PLATE IV.

Persépolis. Combat du roi et du griffon. Palais no 3.

Perrot et Chipiez. Histoire de l’Art dans l’Antiquité, Tome v. opposite page 547.

[To face p. 64.

Perrot and Chipiez have supposed this constantly repeated scene to represent imaginary contests between the reigning monarch and all possible or impossible monsters, but a very different impression was produced on the mind of Ker Porter by these same bas-reliefs; and though he did not adopt a purely astronomic theory to explain them, he was firmly convinced that the combat depicted was not one waged between an ordinary human being and an ordinary or extraordinary animal, but that it was a symbolical representation of the combat constantly carried on by Ormuzd (Ahura Mazda), and by his representative Mithras, against the powers of evil and darkness.[36]

[36] “The man who contends with the animals ... is represented as a person of a singularly dignified mien, clad in long draperied robes, but with the arms perfectly bare. His hair, which is full and curled, is bound with a circlet or low diadem; and his sweeping pointed beard is curled at different heights, in the style that was worn by majesty alone.... The calmness of his air, contrasted with the firmness with which he grasps the animals, and strikes to his aim, gives a certainty to his object, and a sublimity to his figure, beyond anything that would have been in the power of more elaborate action or ornament to effect. From the unchanged appearance of the hero, his unvaried mode of attack, its success, and the unaltered style of opposition adopted by every one of the animals in the contest, I can have no doubt that they all mean different achievements towards one great aim....”—Ker Porter’s Travels, vol. i. p. 672.

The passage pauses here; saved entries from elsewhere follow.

Rough figures, taken from calculations and perturbed at random.

For vacancy-mediated Cu diffusion on the Co sublattice in hexagonal Co (cobalt) (P6₃/mmc, hcp), the activation energy of diffusion at the approximate r2SCAN meta-GGA level of theory is 3.03 eV.
For vacancy-mediated Pt diffusion on the Al sublattice in Al (aluminum), approximate r2SCAN meta-GGA gives the activation energy of diffusion as about 1.97 eV.
Estimated activation energy of diffusion for Mn migration by the vacancy mechanism in Cu (Fm-3m, fcc, on Cu's site, paired with a vacancy of Cu) (approximate r2SCAN meta-GGA): 2.11 eV.
In the case of vanadium migration by the vacancy mechanism in Co (P63/mmc, hcp, on Co's site, paired with a vacancy of Co), the activation energy of diffusion from approximate r2SCAN meta-GGA is about 2.87 eV.
According to approximate r2SCAN meta-GGA, the activation energy of diffusion for Mo migration by the vacancy mechanism in Ru (P63/mmc, hcp, on Ru's site, paired with a vacancy of Ru) equals 5.16 eV.
In approximate r2SCAN meta-GGA, the activation energy of diffusion associated with vacancy-mediated Ag diffusion on the Ru sublattice in Ru (ruthenium) is 4.74 eV.
Property: activation energy of diffusion; system: vacancy-mediated Zn diffusion on the Mo sublattice in Mo (molybdenum); approximate r2SCAN meta-GGA value: about 4.26 eV.
For reference, the approximate r2SCAN meta-GGA activation energy of diffusion for vacancy-mediated Nb diffusion on the Au sublattice in Au (gold) is about 1.59 eV.
Here the activation energy of diffusion for vacancy-mediated In diffusion on the Co sublattice in hexagonal Co (cobalt) (P6₃/mmc, hcp) is given by approximate r2SCAN meta-GGA as 2.34 eV.
For the activation energy of diffusion for Ag migration by the vacancy mechanism in Ir (Fm-3m, fcc, on Ir's site, paired with a vacancy of Ir), the approximate r2SCAN meta-GGA value is about 3.46 eV.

With the astronomic clue to Persian symbolism put into our hands by the Roman sculptures, of which mention has been made, and by a study of the researches of Lajard, it is not difficult to recognize in the composite animals represented on the bas-reliefs allusions not only to the Zodiacal Bull, traditionally associated with the spring equinox, but also to three other constellations which at the same date of the world’s history (namely, from 4,000 to 2,000 B.C.) marked more or less accurately the remaining colures, i.e. the Lion, the Scorpion, and the Eagle.

The constellations of the Lion and the Scorpion, there can be no doubt, were appropriate star marks for the summer and autumn seasons, when the spring equinoctial point was in the Bull,[37] but as regards the Eagle it must be admitted that though it adjoins the Zodiacal Aquarius (the constellation in which the winter solstitial point was then situated), yet its principal stars lie considerably to the north and west of that constellation.

[37] The solstitial and equinoctial colures were situated, speaking in round numbers, for 2,000 years in the constellations Taurus, Leo, Scorpio, and Aquarius.